A dyslexic writer laughing at himself ...

Sunday, March 26, 2017

Inspire to Victory

Dear Reader,
“Tum Ad Victoria.”

                I normally write letters on Sunday; as you might not know that is the day I take a break from writing, and it’s the only day out of the week where I do not work on my novels. Instead, I write letters, edit, and go to church but I’m writing to you on a Thursday moments before it becomes Friday because I have something to tell you.
                I suppose I should start with the point of why my blogs have been in the forms of letters lately. I find it easier to write letters and to imagine I’m talking to one person instead of the endless void of the net. There is something personal in a letter as we know and I feel I do my best writing when I'm personal. I like the idea of reaching out be on the page and the screen and touching someone with my words. I image it can happen even through time because it has happened to me once before.
                You see, my friend, the first love of reading I had comes from Van Gogh’s letters. His words reached out through the void of time and implant a great love for reading letters in my heart. His words felt like magic because I could and did relate to the ink on the pages. I found a love for Van Gogh far greater in his words than I ever did in his paintings. I love his paintings, and they are moving, but his letters showed me the real person behind the heavenly paintings.
                There something magical and romantic about a letter when I write them. I can let more emotion bleed into my words, in turn making them more powerful (at least to me on those late nights). It is why I take some much care in crafting my letters. Most the time I write them hours before I put pen to paper and let the idea of the words lingers in my mind all day and then when it is late at night where the emotions are raw and the dust of the day has been blown away I pour my words out with black ink to you.
                I fear the art of writing letters is a dying and I’m trying to save a little. I’m trying to bring the art back from the dead so very much that I handwritten this letter out before typing it up. Sadly, you’ll never get to read the letter the way I meant it to be read. I wish for you to see the ink and smell the paper but at least fate will not allow it to be so. We’ll have to do with the conditions thrust upon us, and hopefully, you can enjoy my letter anyways.
                Another matter in which I must commit on is the grammar and spelling of my letters (blogs). Outside of the affliction upon me by my mind in the not so subtle ways of my dyslexia, I want a real rawness to my words. I do use some help to fix my spelling and grammar. I have many tools at hand for combating my dyslexia, but I’m not having anyone look over it before I send (post) it to you.
                I guess, if I did have someone read over my letter it would lose its impact for me. I send letters out all the time, and those words are solely for the receiver.
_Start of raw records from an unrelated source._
{"compound": "Ca2InSb", "space_group": "#38", "method": "DFT-PBEsol", "density of states within about 0.2 eV of the Fermi level [states/eV per atom]": 0.677, "mean Fermi velocity [10⁵ m/s]": 3.645}
{"compound": "RuCoB2", "space_group": "#11", "method": "DFT (LDA)", "density of states within about 0.2 eV of the Fermi level [states/eV per atom]": 0.867}
{"compound": "Nb6CN2", "space_group": "P-3m1", "system": "-2% biaxial strain in the (0001) plane", "method": "DFT-PBE", "remark": "doubtful: the average over energy may be far from the value at the Fermi level itself, and can even change the other way", "density of states within about 0.2 eV of the Fermi level [states/eV per atom]": 0.447}
{"compound": "Ti2CuAl", "space_group": "#123", "system": "+1.8% shear strain between [001] and [110]", "method": "DFT (LDA)", "density of states within about 0.2 eV of the Fermi level [states/eV per atom]": 1.006}
{"compound": "NbWS3Te", "space_group": "#156", "system": "+1.6% biaxial strain in the (0001) plane", "method": "DFT (r2SCAN)", "density of states within about 0.2 eV of the Fermi level [states/eV per atom]": 0.465}
{"compound": "PbSiAs2", "space_group": "#160", "method": "vdW-DF", "density of states within about 0.2 eV of the Fermi level [states/eV per atom]": 0.114}
{"compound": "Co2IrSi6", "space_group": "#71", "method": "DFT (LDA)", "density of states within about 0.2 eV of the Fermi level [states/eV per atom]": 0.330}
{"compound": "rutile-type tungsten(IV) oxide", "method": "WC", "density of states within about 0.2 eV of the Fermi level [states/eV per atom]": 0.287}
Computed values

Task: estimate the r2SCAN meta-GGA result for the (110) facet of HgCu2SiTeS3 (#8) (outermost layer half a plane of Hg, subsurface Te and, on the other side, outermost layer half a plane of Hg, subsurface S).
Answer: mean surface excess energy per unit area 0.32 J m-2 and mean direction-averaged surface stress (tensile positive) 0.5 N/m

Task: estimate the r2SCAN meta-GGA result for the (011) facet of Hf3B4 (#71) (outermost layer Hf, subsurface Hf and B and, on the other side, outermost layer Hf, subsurface B).
Answer: mean surface excess energy per unit area 3.55 J m-2 and mean direction-averaged surface stress (tensile positive) 2.7 N/m

Task: estimate the r2SCAN+rVV10 result for the (01-12) facet of InScSe2 (#160) (outermost layer Se, subsurface Sc, Se and In and, on the other side, outermost layer In, subsurface Se).
Answer: mean surface excess energy per unit area 0.59 J m-2 and mean direction-averaged surface stress (tensile positive) 0.1 N/m

Task: estimate the r2SCAN meta-GGA result for the (100) facet of double perovskite TaInBa2O6 (outermost layer O, subsurface 2 Ba and, on the other side, outermost layer InTaO4, subsurface O).
Answer: mean surface excess energy per unit area 1.20 J m-2, E − E_VBM of occupied surface states 0.63 eV and mean direction-averaged surface stress (tensile positive) 2.2 N/m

Simulation summary

compound; space group; system; method; volume [A^3/atom]
Cd₂SeTe; P4/nmm, no. 129; starting structure Pmn2_1; rev-vdW-DF2; 25.7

Formula; Space group; System; Theory; Remark; Result
amorphous oxide with a metal composition of In:Ga:Zn = 1:1:2; -; "O atom (bonded to 2 In and 1 Ga; 3.19 Å from the defect) at an O vacancy (charge +2; the missing O was bonded to 1 In, 1 Ga and 2 Zn; nearest metals Zn at 2.4 Å, In at 2.5 Å, Zn at 2.7 Å, Zn at 2.9 Å and Ga at 3.0 Å)"; r2SCAN; "not checked against measurements; a learned potential made the glass; includes a lasting rearrangement of the glass; without the cell's charged background, about 0.2 eV higher per unit of positive charge; with the core hole its sign may differ"; "initial-state contribution to the O 1s binding energy shift from the average over O atoms in the defect-free film -0.83 eV; initial-state chemical shift of the O 1s XPS binding energy from the same atom's defect-free value 0.24 eV"
product complex of the gas-phase reaction Hf(CH3O)(MeCp)2(CH3) + SiH3OH → Hf(OSiH3)(MeCp)2(CH3) + CH3OH; -; "singlet; second reactant: a molecular model of a lone silanol, in its smallest model; surface modeled: silica"; ωB97X-D3(BJ); -; "entropy change from the isolated reactants at 298 K and 1 bar -168.7 J/(mol K); overall charge on the first reactant's atoms by Hirshfeld (stockholder) partitioning 0.16 e"
zinc blende SiGe; F-43m; point defect Ge_i, an ordered alloy, charge +1, spin 1/2, about Cs symmetry, nucleus: Ge with 4 Ge at 2.44 to 2.60 Å and 1 Si at 2.47 Å, part of the defect, 2.47 Å from the atom with the most spin; r²SCAN on HSE06 geometries; "this charge is never the stable one; the isotropic part lacks core polarization"; "a_iso(⁷³Ge) -36.0 MHz; uniaxial part (A∥ − A_iso)/2 of the Ge-73 hyperfine tensor -1.41 MHz"
amorphous In-Zn oxide (In:Zn = 1:3); -; In atom (bonded to 6 O at 2.10 to 2.31 Å), defect-free, quenched sample 2; LAK on r²SCAN geometries; "such values missed their lab check, which had only other elements; a learned potential made the glass"; nuclear quadrupole interaction constant C_Q(¹¹⁵In) 156 MHz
First-principles data

| crystal | space group | method | mean free path of electrons at 300 K [nm] |
|---|---|---|---|
| Pt2CdZn | Pmmm | phonons alone in PBEsol, at 300 K | 34.1 |
| OsB (osmium monoboride) | P-6m2, hexagonal | phonons alone in r2SCAN, at 300 K | 13.8 |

Calculated properties

defect chalcopyrite HgGa2Te4 by r²SCAN => modulus of rigidity (G) 18 GPa, Young's modulus 45 GPa
Sc4FeAl3 in P4/mmm by r²SCAN => modulus of rigidity (G) 37 GPa, Young's modulus 97 GPa
KBeAsO4 in I-4 by r²SCAN => modulus of rigidity (G) 23 GPa, Young's modulus 63 GPa
NiPdTe in Pnma by GGA-PBEsol => modulus of rigidity (G) 45 GPa, Young's modulus 121 GPa
Sr3Ge2O7 in I4/mmm by r2SCAN+rVV10 => modulus of rigidity (G) 98 GPa, Young's modulus 244 GPa
VAu5 in C2/m by r²SCAN => modulus of rigidity (G) 33 GPa, Young's modulus 91 GPa
ordered GdIn0.125Al0.875O3 in P-1 by r²SCAN => modulus of rigidity (G) 108 GPa, Young's modulus 273 GPa
Ag8Hg3PdGe4Te8S8 in C2 by r2SCAN+rVV10 => modulus of rigidity (G) 13 GPa, Young's modulus 37 GPa
Tb6PdSe5 in C2/m by r²SCAN => modulus of rigidity (G) 44 GPa, Young's modulus 111 GPa
jadeite (NaAlSi2O6) in C2/c by r2SCAN+rVV10 => modulus of rigidity (G) 90 GPa, Young's modulus 223 GPa; vs measured: shear modulus = 84 GPa (clinopyroxene)
SrTiTeO6 in P-31c by r²SCAN => modulus of rigidity (G) 47 GPa, Young's modulus 123 GPa
Tl2MgSe2 in R-3m by r2SCAN+rVV10 => modulus of rigidity (G) 15 GPa, Young's modulus 37 GPa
Gd2SCl4(001) surface (C2/c), 6.8 Å film | HSE06 | computed band gap 4.0 eV
YAuO2 (R-3m) | HSE06 | computed band gap 3.6 eV
SrMoO4 (C2/c), Au substituting for Mo, 1 in 4 | HSE06 (remark: doubtful: two programs disagree under PBEsol) | mean distance from the doped site to its 4 nearest neighbours 1.917 Å | change in volume per atom 2.083 %
SrMo6PS7 (P1), middle pair | r2SCAN (remark: doubtful: the cells may differ in a second way, such as a distortion that only some of them made, so their differences needn't come from the stated change) | density of states within about 0.4 eV of the Fermi level 0.439 states/eV per atom
K2HgSeTe(100) surface (P2_1/m), 15.9 Å film | HSE06 | electron affinity 2.5 eV
TiMo6Al (C2/m), neutral Mo vacancy (next to 2 Al, 4 Mo and 2 Ti), 24-atom cell | r2SCAN | mean outward shift of the defect site's first shell of neighbours -0.061 Å | largest shift of a host atom 0.106 Å
YCo2Ga2 (P4/nmm) | MACE-MPA-0 (machine-learned potential) | bulk modulus 102 GPa
ZrSnS4, neutral Sn on the Zr site in a sheet, 36-atom cell, from the pure elements | PBEsol | defect formation energy 3.7 eV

It is the same way here, even those many people will and can read my letters. The letter you read is meant solely for you and you alone.
                So, I wish to give them to you unfiltered with all the nasty that comes with it. I do swear when I send (post) some of my stories to you they will be heavily edited and read over multiple times by me and others. I have in the works some short stories to be sent out for you to read. I’ve spent the last few months filling a notebook up with the ideas burning in my mind. You have seen a glimpse of these ideas in my previous letters.
                I have realized I’m not so great at writing short stories, but you shall see soon enough some those stories and can make your judgment on the matter yourself.
                My work – my craft which I’ve given my all to sits on a shelf in my room gathering love from the dust as if someday, someone is going to knock on my door saying, “I hear you are a writer. You have anything for me to read?” And I would give over my work and become a writer who puts food in his belly with his words.
                What a great dream, huh? If only the world worked like that, but it does not. So, I can’t sit around waiting for this dream to show up at my door I have to go out and drag it to my door. And here I am at the crossroads of what to do. I have been debating with myself for a while about what my next move so going to be and maybe, that is why I’m writing to you now. I am putting my idea and debate to paper to understand what I am thinking to myself fully.
                I’m going to try my hand at self-publishing. I have been doing a lot of researches on the matter, and for now, I think it is the best way for me to move forward with my art.
                I have goals with self-publishing, little to do with money, and I will not get into them now for the sake of time. I also have a plan in which to do this, but the main reason I’m writing to you is to tell you- I wish to bring you along with me on this journey. I’m going to try my best to have you walk with me through the process. I will sit at your table where to we can feast together on successes and will drink a beer over my defeats, but I want you to be there with me. It will be a long and hard road, but I know with your help I can and will do what the Lord has put in the world to accomplish. The fact I have penned my desire to paper means the idea has been come solid in my mind where there is no backing down now. The pieces are being moved into place, and there is no changing their course. Either way, if I failed or succeed in my endeavor, there will be a great story at the end of it. I hope you choose to be a part of that story.